Thick clouds and snow had hampered recovery efforts a day earlier.
Authorities were optimistic they would be able to get the remains of at least 10 of the 14 killed in the crash, said Bongo Woodley, senior Kenya Wildlife Service warden.
Despite the good weather, Woodley said the recovery effort remained logistically daunting - the tail section of the plane was below a steep ridge struck by the aircraft, and the rest was spread out over hundreds of feet above the ridge.
"It's still very difficult" at the 4 800m-high crash site, just below Point Lenana, the third-highest peak on Africa's second-highest mountain, said Woodley, who is in charge of Mount Kenya National Park.
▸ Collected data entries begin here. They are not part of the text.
Learned estimates of DFT results for known or invented materials:

ML-DFT (r2SCAN) predicts that Sr2NbN3 (C2/c) has a mean linear thermal expansion at 300 K of 10.2 ppm/K.

ML-r2SCAN+rVV10 gives cubic RbH(110)/cubic CoSi2(110) (remark: this method failed a lab check) a work of separation of 1.30 J/m².

ML-r2SCAN with HSE06 band edges predicts that I on O's site in Y2O2Se (P-3m1) (in the growth that favours it most) (remark: further charges may be stable) has a formation energy with Fermi level in mid gap of 2.81 eV.

ML-DFT (r2SCAN) gives Ta2FePd (Fm-3m) a mean linear thermal expansion at 300 K of 7.7 ppm/K.

ML-r2SCAN+U predicts that V8O15F (Pm) has a plasma frequency of 0.95 eV.

ML-r2SCAN+rVV10 predicts that the interface between Ca(111) and MoC(10−10) (remark: this method failed a lab check) has a work of separation of 2.81 J/m².

ML-DFT (r2SCAN) gives Cd3Bi deposited on a-SiO2 (remark: a learned potential made the glass) a unrelaxed work of separation of 0.06 J/m².

ML-DFT (r2SCAN) predicts that Tl3BeInS7(10-10) (P6_3) (from the bulk band edges) has an ionization energy of 5.67 eV.

ML-DFT (r2SCAN) predicts that Mn3B8(10-10) (P6_3/mmc) has a surface energy of 2.77 J/m2.

ML-DFT (r2SCAN) predicts that Ca3Zn3Mg (Cmcm) has an estimated band gap of 0.00 eV.

ML-r2SCAN+rVV10 with HSE06 band edges predicts that a cubic Ca(110)/hexagonal BN(0001) stack (remark: this method failed a lab check) has an electron barrier of 0.89 eV.

ML-r2SCAN with HSE06 band edges gives the Ti3Pt/AlGaN2(10-10) interface (remark: this method failed a lab check) an electron barrier of 1.47 eV.

ML-DFT (r2SCAN) predicts that Al3Sb deposited on a-ZrO2, interfacial oxygen 4.5 nm⁻² (remark: a learned potential made the glass; this method failed a lab check) has an effective work function of 3.59 eV.

ML-DFT (r2SCAN) predicts that CaAl9In2 (R-3m) has a formation energy of -0.03 eV/atom.

ML-r2SCAN+rVV10 gives MgZnSi2P4 (Pc) a bulk modulus of 86 GPa.

ML-r2SCAN+rVV10 with HSE06 band edges gives Pb(001) on CaF2(111) (fluorite structure) an electron barrier of 3.69 eV.

ML-HSE06+SOC predicts that the Ga0.375In0.625P/In0.5Al0.25Ga0.25P interface, (001) orientation, at the in-plane lattice constant of GaAs (remark: this method failed a lab check) has a hole barrier from the first layer into the second of 0.19 eV.

ML-r2SCAN+rVV10 predicts that Fm-3m ThSe(100) on Cmcm La3TaO7(001) (remark: this method failed a lab check) has a work of separation of 1.27 J/m².

ML-r2SCAN+rVV10 with HSE06 band edges predicts that orthorhombic OsP2(010) on a zircon-type HfSiO4(101) substrate has a valence offset (film less substrate) of 1.77 eV.

ML-DFT (r2SCAN) gives Hf7TiNb2Sb2P2 (P-6m2) a plasma frequency of 2.49 eV.

ML-DFT (r2SCAN) predicts that Li2RuNbO6 (R-3) has a hole mass of 2.55 m_e.

ML-DFT (r2SCAN) predicts that BaLaCuO3 (Cmcm) has a hole mass of 4.3 m_e.

an ML model of a dielectric-dependent hybrid+SOC predicts that SrZrO3/LaAl0.25Sc0.75O3 on LaSc0.75In0.25O3(001) (remark: this method failed a lab check) has a hole barrier from the first layer into the second of -0.57 eV.

ML-r2SCAN+rVV10 gives C8H8I2 (P2_1/c) a shear modulus of 5.0 GPa.

ML-hybrid DFT (HSE06) gives Cs4HBr2F (P2/m) an electronic permittivity of 2.51.

ML-HSE06+SOC gives the Al0.875Ga0.125P0.8125Sb0.1875/Al0.8125Ga0.1875As0.625P0.375 interface, (001) orientation, at the in-plane lattice constant of AlAs0.4375P0.5625 (remark: this method failed a lab check) a hole barrier from the first layer into the second of 0.21 eV.

ML-r2SCAN+D3 gives glassy GeSiTeSe (atomic ratio Ge:Si:Te:Se = 22:19:38:21) (remark: a learned potential made the glass) a formation energy of -0.06 eV/atom.

ML-r2SCAN+rVV10 predicts that Ca2ScZrSb4 (P2/m) has a plasma frequency of 2.87 eV.

ML-r2SCAN+rVV10 gives SrZnSb2 (Pnma) a shear modulus of 25.5 GPa.

ML-DFT (r2SCAN) predicts that Zr6PtSb2(30-32) (P-62m) has a work function of 3.74 eV.

ML-r2SCAN+rVV10 gives Mg2Cd2Te3I(010) (Cm) an ionization energy of 5.61 eV.

ML-r2SCAN+rVV10 predicts that glassy Hf–Si–Sc–O–N (25.9 at.% Hf, 7.9 at.% Si, 5.5 at.% Sc, 30.3 at.% O and 30.3 at.% N) (remark: a learned potential made the glass) has a formation energy of -2.56 eV/atom.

"It's also very psychologically straining for workers ... there's lot of unpleasantness," he said.
Air thin on oxygen at that height
Several of the Kenyan rangers and police have been affected by altitude sickness and lack of oxygen.
The twin-engined, South African-registered Fairchild turboprop is believed to have hit Point Lenana as a cloudy sky cleared on Saturday afternoon.
However, there are conflicting reports about the time of the crash and no clear indication of the cause.
A Kenyan official has speculated that bad weather was the cause.
One investigator each from the National Transportation Safety Board and the Federal Aviation Administration were to arrive at the crash site later Tuesday at the request of the Kenyan government.
Kenya's Civil Aviation Authority is the body that investigates plane crashes.
Those killed in the crash were: Dr George W Brumley, 68; his wife, Jean, 67; three of their children, George III, 42, daughters Lois, 39, and Elizabeth, 41; George's wife, Julia, 42, and two children, George IV, 14, and Jordan, 12; Lois's husband, Richard Morrell, 43, and their son, Alex, 11, and Beth's husband William Love, 41, and their daughter, Sarah, 12.
Mount Kenya, an extinct volcano, has three peaks: Batian at 5 147m, Nelion at 5 136m and Point Lenana at 4 935m.
Family members who weren't on the trip include the Brumleys' adult twin daughters, their children and five young orphaned grandchildren - two in Atlanta and three who stayed behind in South Africa with a governess.
The plane-crash victims had been planning to spend time at a private ranch on a game reserve in north central Kenya.